My mother-in-law found a November 1954 McCall's Magazine at a garage sale. She's leaving it on her coffee table for now and I can't help but flip through the pages in fascination each time I'm there. Things have changed so much since then and yet, in many ways, things are still the same. I was in awe at the number of girdle ads and very thankful that women are no longer expected to wear those restrictive-looking garments. Yet, I know many women now wear Spanx. Are we really so different from our 1950's counterparts?
The magazine was filled with some interesting recipes and housekeeping tips that are just as helpful today as they were 56 years ago. There was a whole section devoted to properly carving the Thanksgiving turkey. Who couldn't use that advice today? As a matter of fact, I know this is something that appears in contemporary magazines, morning TV talk shows and all over the web, like in this YouTube video from Cooking.com.

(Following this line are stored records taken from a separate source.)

Relaxed crystal structures

PrB2C2 (P4/mbm), relaxed in r2SCAN+rVV10:
{"group": "P4/mbm", "cell": {"a": 5.387, "c": 3.876}, "sites": [["Pr", "2a", 0, 0, 0], ["B", "4h", 0.3621, 0.8621, 0.5], ["C", "4h", 0.1608, 0.6608, 0.5]]}

PrPt4B (P6/mmm), relaxed in r2SCAN+rVV10:
{"group": "P6/mmm", "cell": {"a": 5.46, "c": 7.627}, "sites": [["Pr", "1a", 0, 0, 0], ["Pr", "1b", 0, 0, 0.5], ["Pt", "2c", "1/3", "2/3", 0], ["B", "2d", "1/3", "2/3", 0.5], ["Pt", "6i", 0.5, 0, 0.2994]]}

PrPt6B2 (P6/mmm), relaxed in r2SCAN+rVV10:
{"group": "P6/mmm", "cell": {"a": 5.595, "c": 5.51}, "sites": [["Pr", "1a", 0, 0, 0], ["B", "2d", "1/3", "2/3", 0.5], ["Pt", "6i", 0.5, 0, 0.2472]]}

Pt2B (P63/mmc), relaxed in r2SCAN+rVV10:
{"group": "P6_3/mmc", "cell": {"a": 2.913, "c": 10.323}, "sites": [["B", "2c", "1/3", "2/3", 0.25], ["Pt", "4f", "1/3", "2/3", 0.6157]]}

Pr2Pt8B (P-6m2), relaxed in r2SCAN+rVV10:
{"group": "P-6m2", "cell": {"a": 5.414, "c": 7.516}, "sites": [["Pr", "1a", 0, 0, 0], ["Pr", "1b", 0, 0, 0.5], ["Pt", "1c", "1/3", "2/3", 0], ["Pt", "1e", "2/3", "1/3", 0], ["B", "1d", "1/3", "2/3", 0.5], ["Pt", "6n", 0.5023, 0.4977, 0.3007]]}

PrPt (Pnma), relaxed in r2SCAN+rVV10:
{"group": "Pnma", "cell": {"a": 7.384, "b": 4.603, "c": 5.708}, "sites": [["Pr", "4c", 0.1832, 0.25, 0.1389], ["Pt", "4c", 0.0438, 0.25, 0.652]]}

Pt2B (P-3m1), relaxed in r2SCAN+rVV10:
{"group": "P-3m1", "cell": {"a": 3.264, "c": 4.24}, "sites": [["Pt", "2d", "1/3", "2/3", 0.2493], ["B", "1a", 0, 0, 0]]}

Pr2Pt8B (Amm2), relaxed in r2SCAN+rVV10:
{"group": "Amm2", "cell": {"a": 4.248, "b": 17.03, "c": 5.339}, "sites": [["Pr", "4d", 0, 0.1192, 0], ["Pt", "2a", 0, 0, 0.4663], ["Pt", "2b", 0.5, 0, 0.8697], ["Pt", "4d", 0, 0.198, 0.4987], ["Pt", "4e", 0.5, 0.1038, 0.4727], ["Pt", "4e", 0.5, 0.2514, 0.2489], ["B", "2b", 0.5, 0, 0.2596]]}

Pr4Pt16B3 (Pmm2), relaxed in r2SCAN+rVV10:
{"group": "Pmm2", "cell": {"a": 7.581, "b": 5.435, "c": 9.424}, "sites": [["Pr", "1a", 0, 0, 0], ["Pr", "1b", 0, 0.5, 0.5106], ["Pr", "1c", 0.5, 0, 0.0091], ["Pr", "1d", 0.5, 0.5, 0.499], ["Pt", "1a", 0, 0, 0.3325], ["Pt", "1a", 0, 0, 0.6638], ["Pt", "1b", 0, 0.5, 0.8413], ["Pt", "1b", 0, 0.5, 0.1824], ["B", "1c", 0.5, 0, 0.6592], ["B", "1d", 0.5, 0.5, 0.8373], ["B", "1d", 0.5, 0.5, 0.1778], ["Pt", "2e", 0.2994, 0, 0.4995], ["Pt", "2f", 0.2997, 0.5, 0.0041], ["Pt", "4i", 0.3006, 0.2463, 0.2545], ["Pt", "4i", 0.3007, 0.2489, 0.753]]}

PrPt4B (P6/mmm), relaxed in PBEsol:
{"group": "P6/mmm", "cell": {"a": 5.442, "c": 7.611}, "sites": [["Pr", "1a", 0, 0, 0], ["Pr", "1b", 0, 0, 0.5], ["Pt", "2c", "1/3", "2/3", 0], ["B", "2d", "1/3", "2/3", 0.5], ["Pt", "6i", 0.5, 0, 0.2991]]}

I am thankful that I don't have to regularly starch my clothes, iron pleats and worry about the quality of fabric that I buy to make my clothing, yet I can't help but envy the 1950s woman a bit. She looked so darn glamorous all the time, even when she was cleaning toilets!
Though the pictures portray an era that seemed far more innocent than ours, I can't help but think that these people of yesteryear were hardly innocent. The men had fought in WWII while the women sent their husbands, brothers and sons off to war and kept things humming on the home front just a decade earlier. Not only that, but the fathers and mothers in the 1950s were the ones that grew up during the Great Depression. They were far from naive. They'd seen a lot of the harder parts of life. Maybe that's why they embraced home and hearth as fully as they did once all the dust had settled.
Looking at this vintage magazine is a sweet reminder of how far we've come, but how much we've also lost in our super-technological age. Still, the basic things that makes us all human haven't changed. Families today are interested in doing what's best for their children, cooking what they believe are wholesome foods and living a good life, just like the families of the 1950s.